There’s a revival in ballroom dancing, reports the L.A. Times, and “somewhere between a box step and a crossover turn, people are discovering that ballroom offers a great, less-tedious workout.”

Plus: Earlier this year, Bernice Ribler Fischman wrote about attending dance classes
with her husband — from country western to ballroom dance. “I don’t think introverts (like me) make good leaders, so following should be an easy task. But in dancing, following requires the sure-footedness to
always be ready to do something that you haven’t anticipated. Maybe all of this is a metaphor for life lived over 60 when one must be ready for almost anything.”

Alexander, Mom and the Very Messy Stay: The New York Times visits with author Judith Viorst. Rachel Donadio writes:

Mrs. Viorst, a one-time garment district model, is a slim, elegant 76 with dark hair, a quick wit and a penchant for self-revelation. Since the ’60s, she has written dozens of children’s books, poetry collections and adult advice books, including “Necessary Losses” (1986) and “Grown-Up Marriage” (2004).

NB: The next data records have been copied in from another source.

{"compound": "YCoC", "space_group": "P4/mmm", "method": "DFT (r2SCAN)", "interband ε2 at 3 eV": 9.6, "interband ε2 at 5 eV": 4.5}
{"compound": "CaNiCu", "space_group": "Cm", "method": "DFT (r2SCAN)", "interband ε2 at 0.5 eV": 56, "interband ε2 at 0.75 eV": 35, "interband ε2 at 1 eV": 31, "interband ε2 at 1.25 eV": 23, "interband ε2 at 1.5 eV": 19, "interband ε2 at 2 eV": 14}
{"compound": "MgZr3Mn2", "space_group": "P4/mmm", "method": "DFT (r2SCAN)", "calculated VBM–CBM gap [eV]": 0.00}
{"compound": "RbGeI2Br", "space_group": "Cm", "method": "r2SCAN+rVV10", "⟨V_Bader⟩(Rb) [Å^3]": 33.5, "⟨V_Bader⟩(Ge) [Å^3]": 18.4, "⟨V_Bader⟩(I) [Å^3]": 50.4, "⟨V_Bader⟩(Br) [Å^3]": 40.5}
{"compound": "Hf3Mn8Al", "space_group": "Cm", "method": "DFT (r2SCAN)", "nearest-neighbour Mn–Mn distance [Å]": 2.43, "shortest Mn–Al distance [Å]": 2.83, "shortest Hf–Mn distance [Å]": 2.86}
{"compound": "MnIr3", "space_group": "Pmm2", "method": "DFT (r2SCAN)", "largest local spin moment inside an integration sphere [μ_B]": 3.58}
{"compound": "Mg2Ag5Zn", "space_group": "Pbam", "method": "DFT (r2SCAN)", "magnesium electric field gradient (Vzz) [×10²¹ V/m²]": -0.18, "(Vxx − Vyy)/Vzz at the Mg site": 0.21, "magnitude of e²qQ/h at the Mg site [MHz]": 0.869, "highest NQR transition frequency for Mg [MHz]": 0.258, "zinc electric field gradient (Vzz) [×10²¹ V/m²]": 0.52, "(Vxx − Vyy)/Vzz at the Zn site": 0.23}
{"compound": "Cu4In", "space_group": "I4/m", "method": "DFT (r2SCAN)", "⟨V_Bader⟩(Cu) [Å^3]": 12.7, "⟨V_Bader⟩(In) [Å^3]": 16.0}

At the revPBE level, Hf2TaC3 [P-3m1] shows an electronic density of states near the Fermi level (within about 0.2 eV) of 0.225 states/eV per atom.
At the GGA-PBEsol level, MnPt [R3̄m, no. 166] (remark: not the ground state) shows a bulk modulus of 177 GPa.
According to GGA-PBEsol, L12 Fe₃Ni has a bulk modulus of 180 GPa.
At the GGA-PBEsol level, CaIn₁₀Rh₂Zr [Pmmm, no. 47] (remark: doubtful: it includes the strain energy of another functional's geometry) shows a formation energy from the elements of -0.4 eV atom⁻¹.
According to GGA-PBE, CoNiPt₂ [Cmmm, no. 65] (biaxially strained by -1% in the (010) plane) has a net magnetization of 0.9 μ_B/atom.
At the LAK level, CMoNbSi [R3m, no. 160] shows an electronic density of states near the Fermi level (within about 0.2 eV) of 0.813 states/eV per atom and an average band velocity magnitude at E_F of 3.680 10⁵ m/s.
According to PET-OMat-S (machine-learned potential), Ge₂N₈SiSn₃ [Pm, no. 6] (biaxially strained by -2% in the (001) plane) has a mean atomic volume of 14 A^3/atom.
At the GGA-PBEsol level, a sheet of BiSbSe3 shows a lowest zone-centre optic mode frequency (negative when imaginary) of 45.37 cm⁻¹.
According to r²SCAN, half-Heusler HfCoBi [F-43m] has a directionally averaged hole effective mass (harmonic mean) of 0.363 m0.
According to r²SCAN, AlAs₂Ga₂P [P3m1, no. 156] (biaxially strained by +0.75% in the (112̄0) plane) has a lowest zone-centre optic mode frequency (negative when imaginary) of 61.18 cm⁻¹, an average high-frequency dielectric constant of 9.832 and a n_avg (long-wavelength limit, mean over directions) of 3.135.
At the GGA-PBE level, GeSb2SeTe3 [Imm2] shows a mean atomic volume of 33 A^3/atom.
At the GGA-PBE level, O₄VW [P2₁/c, no. 14] shows an electronic density of states near the Fermi level (within about 0.4 eV) of 0.551 states/eV per atom, a spin polarization near the Fermi level of 28.07 % and a maximum atom-resolved spin moment of 1.830 μB.
When Cl3CsGe (hexagonal) is measured, the density is 3.15 g/cm³ (298 K). According to GGA-PBEsol, Cl₃CsGe [R3m, no. 160] has a mass per unit volume of 3.578 g/cm³, a ⟨d_NN⟩ of 2.699 Å, a length of lattice vector a of 7.412 Å, a cell parameter along the c axis of 9.126 Å and a mean bond length between the Cl site and its 2 nearest neighbours of 2.627 Å.
At the DFT-LDA level, AsNi₂PSe₆ [Cm, no. 8] (biaxially strained by -2.4% in the (001) plane) shows an electronic density of states near the Fermi level (within about 0.2 eV) of 0.650 states/eV per atom, an E_strained − E_unstrained of 11.73 meV per atom and an average in-plane stress (σ_xx + σ_yy)/2 (tensile > 0) of -4.125 GPa.
At the HSE06@PBE level, O₆Si₂Zr [C222, no. 21] shows a theoretical band-gap energy of 6.8 eV.
According to GGA-PBEsol, Ba2ZrTiO6 [P4/mmm] (-2.4% biaxial strain in the (001) plane) has a mean atomic volume of 13 A^3/atom.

But she may be best known for her children’s books about Alexander, starting with
“Alexander and the Terrible, Horrible, No Good, Very Bad Day,” which has sold four million copies since it first appeared in 1972.

Her slight new volume — on “grandparenthood as a developmental phase,” as she puts it — mines deep veins: what makes a house a home, what happens when a control freak opens her door to toddlers and, more intriguing, what happens when the family she’s written about for decades squirms under Mom’s klieg lights.